Oh, happy day!

Same sex couples can now adopt children in 50 states.

On Thursday, a federal judge ruled that Mississippi’s ban on same-sex couples adopting children is unconstitutional, which means that adoption for LGBTQ couples is legal in all fifty states.

The United States District Judge Daniel Jordan first issued an injunction citing the Supreme Court’s decision to legalize same-sex marriage nationwide last summer. This injunction blocks Mississippi from enforcing its 16-year-old anti-gay adoption law.

“It also seems highly unlikely that the same court that held a state cannot ban gay marriage because it would deny benefits — expressly including the right to adopt — would then conclude that married gay couples can be denied that very same benefit.”

The challenge to the state’s law was filed last year by four same-sex couples who were joined by the Campaign for Southern Equality and the Family Equality Council.

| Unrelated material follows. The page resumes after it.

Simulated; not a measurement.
{"formula": "Ca5Ga2Si", "space_group": "I4/mcm", "property": "relaxed structure and formation energy", "method": {"name": "r²SCAN", "program": "dft", "known_error": "On alloys and other crystals with few anions or none in our tests, it missed measured formation enthalpies by 0.05 eV per atom and volumes by 1.5% on average. Its competing phases and elements may have used any of our builds. Put on one zero, their energies agreed within 0.13 meV per atom in nine of ten, but about one magnetic run in fifty ended in another state."}, "notes": ["A learned potential took the relaxation's first steps, and DFT finished it. No distortion of lower symmetry was looked for, except any that an order of spins or orbitals brings, so the crystal may be unstable against one.", "The hull is built from a list of measured and predicted phases of these elements, in the same method. Most of those were relaxed by a learned potential and then loosely by DFT, which in a few left the potential's cell as it was.", "The states at the Fermi level are averaged over about 0.1 eV.", "A label such as Ca1 counts that element's sites, in the structure's order.", "The formation energy is relative to fcc Ca, α-Ga and diamond Si.", "Our list of phases has no other structure of this formula, so none was compared."], "caution": "Some of these results are doubtful; see the notes after them.", "structure": {"cell": {"a": 7.845, "c": 14.626}, "sites": [["Ca", "4c", 0, 0, 0], ["Ca", "16l", 0.1796, 0.6796, 0.1439], ["Ga", "8h", 0.3899, 0.8899, 0], ["Si", "4a", 0, 0, 0.25]], "relaxed_in": "r²SCAN", "before_relaxation": {"source": "a calculated one from the Alexandria database", "space_group": "I4/mcm", "cell": {"a": 7.878, "c": 14.602}, "sites": [["Ca", "4c", 0, 0, 0], ["Ca", "16l", 0.1781, 0.6781, 0.1448], ["Ga", "8h", 0.3876, 0.8876, 0], ["Si", "4a", 0, 0, 0.25]]}}, "values": {"formation_energy_eV_per_atom": -0.447, "energy_above_hull_meV_per_atom": 46, "cohesive_energy_eV_per_atom": 3.04, "band_gap_eV": 0.0, "states_at_fermi_level_per_eV_per_atom": 0.63, "unenhanced_sommerfeld_coefficient_mJ_per_K2_per_mol_of_atoms": 1.49, "density_g_per_cm3": 2.71, "volume_Å3_per_atom": 28.13, "magnetic_order": "ferromagnetic", "kind_of_order_is_decided_in_this_method": false, "net_moment_μB_per_formula_unit": 0.81, "dimensions_of_bonding": 3, "is_polar": false, "nearest_neighbours_Å": {"Ga–Ga": 2.44, "Ca–Ga": 3.14, "Ca–Si": 3.27}, "neighbours": {"Ca1": "4 Ga at 3.18 Å, 8 Ca at 3.57 Å and 2 Si at 3.66 Å", "Ca2": "3 Ga (1 at 3.14 and 2 at 3.15 Å), 2 Si at 3.27 Å and 11 Ca at 3.48 to 4.21 Å", "Ga": "1 Ga at 2.44 Å and 8 Ca (2 at 3.14, 4 at 3.15 and 2 at 3.18 Å)", "Si": "10 Ca (8 at 3.27 and 2 at 3.66 Å)"}, "lowest_mixture_of_other_formulas": [{"formula": "Ca8Ga7", "space_group": "P2_13", "share_of_atoms": 0.399, "formation_energy_eV_per_atom": -0.519, "structure_is_by_analogy": true}, {"formula": "Ca2Si", "space_group": "Pnma", "share_of_atoms": 0.375, "formation_energy_eV_per_atom": -0.544, "structure_is_from": "the Materials Project"}, {"formula": "Ca28Ga11", "space_group": "Imm2", "share_of_atoms": 0.226, "formation_energy_eV_per_atom": -0.362, "structure_is_from": "the Materials Project"}], "energy_above_that_mixture_meV_per_atom": 46}, "notes_on_the_results": {"notes": ["The magnetic order is undecided, since the lowest states are too close to rank with confidence. DFT often gives a metal weak moments that the real one lacks, so this one's may not be real."]}, "run_times": {"relaxation_and_ground_state": ["The learned potential PET-MAD, first guess at the structure, which DFT may not use (16 atoms): 14 s on 4 vCPUs (AMD EPYC).", "r²SCAN single point, 8 runs (16 atoms): from 11 s (75 k-points, light settings) to 65 s (75 k-points, spin-polarised, light settings) on 4 vCPUs (AMD EPYC), summing to 3.8 min.", "r²SCAN single point, 4 runs (16 atoms, spin-polarised): from 16 s (200 k-points) to 23 s (75 k-points, light settings) on 16 vCPUs (AMD EPYC), summing to 84 s.", "r²SCAN relaxation, 3 runs (16 atoms, 5 steps): from 12 s (5×5×5 k-mesh) to 36 s (5×5×5 k-mesh, spin-polarised) on 16 vCPUs (AMD EPYC), summing to 66 s.", "r²SCAN single point with band energies (16 atoms, 200 k-points, bands at 61 k-points, spin-polarised): 30 s on 16 vCPUs (AMD EPYC).", "Together these used 64 vCPU-minutes."]}}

“Two sets of our clients have waited many (almost 9 and 16) years to become legal parents to the children they have loved and cared for since birth,” Roberta Kaplan, lead attorney for the plaintiffs, said in a statement. “We hope that it should finally be clear that discrimination against gay people simply because they are gay violates the Constitution in all 50 states, including Mississippi.”

The Human Rights Campaign’s Mississippi state director Rob Hill also praised the ruling.

“This welcome decision affirms that  qualified same-sex couples in Mississippi seeking to become adoptive or foster parents are entitled to equal treatment under the law, and commits to the well-being of children in our state who need loving homes,” he said in a statement. “Judge Jordan has repudiated reprehensible efforts by our elected leaders to deny legal rights to our families. They are on the wrong side of history, and today’s decision confirms, yet again, that they are also on the wrong side of the law.”

The ruling came soon after Mississippi’s Senate passed a “religion freedom” bill which would give businesses the right to deny service to LGBT people.